By S Sivakumar CA.
TIOL had very recently broken the judgment of the Hon’ble Supreme Court dismissing the SLP filed by the Department against the decision of the Bombay High Court in the National Shipowners Association case (2009-TIOL-129-SC-ST). Hence, it is now clear that service tax cannot be imposed on services imported prior to April 18, 2006. This automatically leads to the question related to the service tax collected by the Department prior to April 18, 2006 on the import of services and the possibility of refunds arising therefrom.
The Department has been holding the view that the provisions of Section 11B of the Central Excise Act, 1944 imposing a one year limitation period would be applicable for any refund claim. Given the fact that the one year period has already ended vis-a-vis 18-4-2006, we should predict the Department to contend that there is no question of any refund being granted in respect of service tax paid on services imports prior to April 18, 2006. But a closer look at some of the decisions rendered by the Courts would prove otherwise.
As we know, Section 11B talks of a period of limitation of one year, from the “relevant date”. As per the Explanation given to Section 11B, the “relevant date” means, in the case of goods manufactured or goods exported, etc,, the date of payment of duty. In any other case, i.e. in a case which does not involve refund arising out of goods exported, etc., the “relevant date” would mean, the date of payment of duty, in terms of clause (f) of the said Explanation.
In Union of India v.
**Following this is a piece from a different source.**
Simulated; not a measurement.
{"formula": "Y2ScPt7P3", "space_group": "I-4m2", "property": "electric field gradients and quadrupole couplings", "method": {"name": "r²SCAN", "program": "dft", "known_error": "In our tests on 74 crystals, 83 quadrupole couplings of various elements lay typically 10% from the measured ones, and within 25% four times in five, though small ones can be far off."}, "notes": ["The gradients are for atoms at rest. Vzz is the tensor's principal value of largest size. A coupling is the size of eQVzz/h, for the isotope's tabulated quadrupole moment Q (Stone, IAEA, INDC(NDS)-0833, 2021). A site's number counts its element's sites in the structure's order.", "Spin–orbit coupling is left out, which can move the gradients at and beside Pt. In our tests it moved some heavy elements' by next to nothing, and Bi's in Bi₂Se₃ by over half."], "caution": "Some of these results are doubtful; see the notes after them.", "structure": {"cell": {"a": 4.063, "c": 26.842}, "sites": [["Y", "4e", 0, 0, 0.167], ["Sc", "2a", 0, 0, 0], ["Pt", "2b", 0, 0, 0.5], ["Pt", "4e", 0, 0, 0.291], ["Pt", "4f", 0, 0.5, 0.0747], ["Pt", "4f", 0, 0.5, 0.5753], ["P", "2c", 0, 0.5, 0.25], ["P", "4e", 0, 0, 0.3775]], "relaxed_in": "r²SCAN", "starting_structure": "a calculated one, made by putting other elements into a structure from the Materials Project or the Crystallography Open Database and relaxing it with the learned potential PET-OMat"}, "values": {"sites": {"Y": {"Vzz_1e21_V_per_m2": 1.07, "asymmetry": 0.82}, "Sc": {"Vzz_1e21_V_per_m2": 0.04}, "Pt1": {"Vzz_1e21_V_per_m2": null}, "Pt2": {"Vzz_1e21_V_per_m2": null}, "Pt3": {"Vzz_1e21_V_per_m2": null}, "Pt4": {"Vzz_1e21_V_per_m2": null}, "P1": {"Vzz_1e21_V_per_m2": 1.43, "asymmetry": 0.0}, "P2": {"Vzz_1e21_V_per_m2": 0.4, "asymmetry": 0.77}}}, "ground_state": {"method": "r²SCAN", "program": "dft", "energy_above_hull_meV_per_atom": 0, "magnetic_order": "none"}, "notes_on_the_results": {"notes": ["In 10²¹ V/m², Vzz comes out as −5.92 (asymmetry 0.00) at Pt1, +45.2 (asymmetry 0.54) at Pt2, +2.51 (asymmetry 0.63) at Pt3 and −2.13 (asymmetry 0.92) at Pt4. That isn't given as a value, since it's what is left of large parts that cancel, on which our codes have disagreed.", "At Y, P1 and P2, a coarser mesh of k-points may change the gradient by up to a quarter, or by 0.04 × 10²¹ V/m² where it is small.", "At Sc the asymmetry comes out as 0.00, with Vzz along c, and 45Sc's coupling and highest NQR line as 0.209 and 0.045 MHz. Only Vzz is given as a value, and it shows only that the gradient is near zero, since in a metal so small a one may be mostly the k-mesh's noise.", "Where the asymmetry is near 1, Vzz's sign and axis say little."]}, "run_times": {"this_property": ["r²SCAN single point with electric field gradients (13 atoms, 1,024 k-points): 32 s on 16 vCPUs (Intel Xeon).", "r²SCAN single point with electric field gradients (13 atoms, 400 k-points): 39 s on 4 vCPUs (AMD EPYC).", "Together these used 11 vCPU-minutes."]}}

ITC Ltd, the Supreme Court had held that when a payment which is not required by law was made, the Court has the power to order refund. A similar view was expressed by the Division Bench of the Madras High Court in Collector of Customs, Madras v. Indo Swiss Synthetic Gem Manufacturing Co. Ltd. (Interestingly, the appeal filed by the Department was dismissed by the Apex Court, as being time barred). Section 11B of the CEA only talks only of a claim involving refund of duty of excise. Unfortunately, the all important word ‘duty’ has not been defined under the CEA. In the ITC case referred to above, the Apex Court had upheld the decision of the Division Bench of the Delhi High court which has held that and money which is realised in excess of what is permissible in law would be a realisation made outside the provisions of the Act.
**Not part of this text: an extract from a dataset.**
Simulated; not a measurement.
{"formula": "Zn2OS", "space_group": "I-42d", "property": "refractive index and optical absorption", "method": {"name": "r²SCAN by independent particles, moved to HSE06's gap, without excitons, local fields, phonons or spin–orbit coupling", "program": "dft", "known_error": "In our tests on 54 crystals with direct gaps over 1.2 eV, it missed the refractive index measured below the gap by 3% on average, while Abbe numbers were about a quarter too high, and absorption near the edge was often only half the measured."}, "notes": ["The onsets share the error of HSE06's gap. In our tests on 150 semiconductors to which it gave 1 to 4 eV, HSE06 missed the measured gap by 0.3 eV on average, and was up to about 1 eV too narrow in ionic ones.", "The remaining notes are on the crystal's structure and ground state.", "The gap of an oxide of Zn, Cd, In or tetravalent Sn in r²SCAN is often half the real one."], "structure": {"cell": {"a": 4.958, "c": 9.901}, "sites": [["Zn", "8d", 0.1943, 0.25, 0.125], ["O", "4a", 0, 0, 0], ["S", "4b", 0, 0, 0.5]], "relaxed_in": "r²SCAN", "starting_structure": "a calculated one from the Open Quantum Materials Database"}, "values": {"refractive_index_at_long_wavelengths": 2.2, "electronic_permittivity": 4.84, "refractive_index_at_589_nm": 2.31, "birefringence_at_long_wavelengths": 0.012, "birefringence_at_589_nm": 0.001, "abbe_number": null, "onset_of_direct_absorption_at_1_per_μm_eV": 2.65, "onset_above_band_gap_eV": 0.08, "onset_of_direct_absorption_at_10_per_μm_eV": 3.77, "direct_absorption_at_589_nm_per_μm": 0, "efficiency_of_an_ideal_solar_cell_0.5_μm_thick_by_direct_absorption_percent": 9.6}, "ground_state": {"method": "r²SCAN", "program": "dft", "energy_above_hull_meV_per_atom": 65, "magnetic_order": "none"}, "notes_on_the_results": {"notes": ["Every transition is moved up by 0.84 eV, which makes the least direct gap 2.56 eV, as in HSE06. That is also its band gap.", "The transition across r²SCAN's least direct gap, at Γ, is allowed: its Kane energy 2|p|²/m is 2.50 eV, as a mean over polarisations (0.00 across c and 7.5 along c).", "Some polarisation reaches 1 per μm at 2.57 eV, and at 2.78 eV all of them do, a spread of 0.21 eV. By axis, it is first reached at 2.78 eV across c and 2.57 eV along c.", "Up to 10 eV, the mean ε₂, smoothed, has peaks of 4.7 at 6.1 eV and 8.0 at 9.1 eV.", "The mean index rises by 0.1345 from 656 to 486 nm, for an Abbe number of 9.7, which doesn't count, since the crystal absorbs at or near those wavelengths.", "Sunlight (AM1.5G) offers 5.5 mA/cm² above the band gap of 2.56 eV, of which a film 500 nm thick on a mirror, with no reflection at its front, absorbs 4.6. With only the radiative loss of a perfect absorber with that gap, a film's efficiency would be 9.6%."]}, "run_times": {"this_property": ["HSE06 single point with band energies (8 atoms, 75 k-points, bands at 1 k-point): 17 s on 16 vCPUs (AMD EPYC).", "r²SCAN single point with independent-particle optics, 2 runs (8 atoms, 128 k-points): 7 s (1 k-point for the optics, 13 empty bands) and 69 s (26 empty bands) on 4 vCPUs (AMD EPYC).", "Together these used 9.6 vCPU-minutes."]}}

Moreover, in my view, the words “ any person claiming refund of any duty of excise” used in Section 11B cannot possibly cover a case of an importer of services, who has paid an amount which cannot be considered as service tax, prior to April 18, 2006 as such amount cannot be considered as “duty” within the meaning of Section 11B.
In another interesting case, viz. India Cements Ltd v. CCE, 2002-TIOL-433-SC-CX, the Apex Court had held that any amount paid by mistake cannot be termed as ‘duty’ and the time-bar prescribed by Section 11B will not apply for seeking refund.
The Department’s favourite weapon to ward off refund claims, is the celebrated case law involving Mafatlal Industries Ltd v. Union of India 2002-TIOL-54-SC-CX. In my opinion, a view cannot be taken that the Apex Court’s decision in the Mafatlal case applies to refund claims in respect of amounts which cannot be considered as ‘duty’ in the first place and that, the decision of the Madras High Court in the Indo Swiss Synthetic Gem Manufacturing Co Ltd’s case is an excellent case law, coming as it did, after the pronouncement of the Constitution Bench’s judgment in the Mafatlal case.
In my view, therefore, there is absolutely no bar for importers of services who have not availed of cenvat credit in respect of the ‘service tax’ paid in respect of services imported prior to April 18, 2006, from claiming refund of such ‘service tax’ amounts, with the Department. Services Importers who have availed of cenvat credit in respect of the service tax paid on services imports cannot claim refund of the service tax paid prior to April 18, 2006 as they would be hit by the doctrine of unjust enrichment.
The Department could possibly end with refunding hundreds of crores of rupees of ‘service tax‘ collected on import of services, prior to April 18, 2006.